By shining a laser through a car from the side of the road, researchers can measure blood alcohol levels inside moving vehicles.

RESEARCHERS IN POLAND have developed a laser which can discover if the person behind the wheel has been drinking.

The study, published in the Journal of Applied Remote Sensing by scientists at Warsaw’s Military University of Technology, can detect alcohol vapor inside moving vehicles using special curved mirrors and beams of light.

By shining a laser through a car from the side of the road, before the beam bounces back off a mirror and into a detector, researchers can find out what a driver’s blood alcohol level is.

If the levels are over the limit, a photo of the car, including its number plate, is sent to a policeman who can stop the suspected car and check the driver using conventional equipment.

The beam can detect blood alcohol concentrations of as low as 0.1mg/ml (milligrams of alcohol per milliliter of blood) in tests simulating the breathing of a drunk driver.

However, the team say the beam could be capable of detecting lower alcohol concentrations and could help reduce the number of cars that have to be checked, and increase efficacy of stopping drunken drivers.

Before you start expecting this to appear anytime soon, the researchers did identify a number of caveats and countermeasures that make the device less effective like leaving the windows open, or the detection of passengers who may have been drinking.

However, the authors wrote that “such situations are very easily detected by the system, which sends this information to the policeman indicating that the car should be checked.”

The study concluded that the next stage of the project will look at the possible countermeasures and investigate them, before it makes it a commercial product.

=====

(Exercise requirements):
Using the text on the laser that detects drunk drivers, answer the following:
(a) In which journal was the study published?
(b) What is sent to a policeman when the levels are over the limit?
(c) How low a blood alcohol concentration can the beam detect in the tests described?

=====

First-principles data

CrRh2VO6 (space group R3) by DFT-r2SCAN -> magnetic moment per atom 0.50 μB per atom
LuAu intermetallic (space group Cmcm) by DFT-PBE -> bulk modulus K 89 GPa
gallium ruthenium oxide GaRuO₄ (space group P2₁/c) by DFT-HSE06 -> theoretical lowest direct bandgap 1.81 eV, volumetric mass density 6.33 g cm⁻³
manganese iron selenide MnFe₂Se₄ (space group I222) by DFT-r2SCAN -> theoretical lowest direct bandgap 0.24 eV
manganese iridium hydride Mn₃IrH (space group P4̄m2) by DFT-r2SCAN -> volumetric mass density 10.33 g cm⁻³, atomisation energy per atom 4.07 eV/atom, electronic density of states at the Fermi level N(EF) 0.367 per eV per atom
Sr₂FeO₃Br (space group P4/nmm) by DFT-PBE -> theoretical band gap Eg 1.15 eV
iron chromium sulfide FeCr₃S₆ (space group I4₁/amd) by DFT-r2SCAN -> magnetic moment per atom 0.40 μB per atom
cobalt iron oxide CoFeO₂ (space group I4₁/amd) by r²SCAN+U -> volume 10.0 Å3/atom
GeSiO4 (space group I-4) by DFT-HSE06 -> formation energy from the elements -2.30 eV/atom
germanium disulfide (space group Pm) by DFT-PBE -> theoretical band gap Eg 0.00 eV; vs experiment: GeS2 (phase not stated): band gap = 3.4 eV
chromium sulfide chloride (space group F4̄3m) by r²SCAN+rVV10 -> largest site-resolved magnetic moment 2.79 μB, magnetization 0.00 T, magnetic energy difference ΔE = E_other − EFM (lowest-energy other order) -3.8 meV per magnetic atom
lutetium osmium beryllium silicide LuOsBeSi₂ (space group I4̄m2) by DFT-PBE -> volumetric mass density 9.35 g cm⁻³, atomisation energy per atom 5.57 eV/atom, electronic density of states at the Fermi level N(EF) 0.76 per eV per atom
calcium copper phosphide CaCu₄P₂ (space group P4₂/mnm) by DFT-HSE06 -> theoretical band gap Eg 0.00 eV
actinium magnesium oxide Ac₂MgO₄ (space group I4/mmm) by DFT-r2SCAN -> volume 16.1 Å3/atom
Li₅AsF₂ (space group P4/nmm) by DFT-r2SCAN -> volume 11.4 Å3/atom
rubidium sodium gold telluride RbNaAu₂Te₂ (space group Pmma) by r²SCAN+rVV10 -> volume 31.4 Å3/atom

=====

(Result for this task):
(a) The Journal of Applied Remote Sensing.
(b) A photo of the car, including its number plate.
(c) 0.1mg/ml (milligrams of alcohol per milliliter of blood).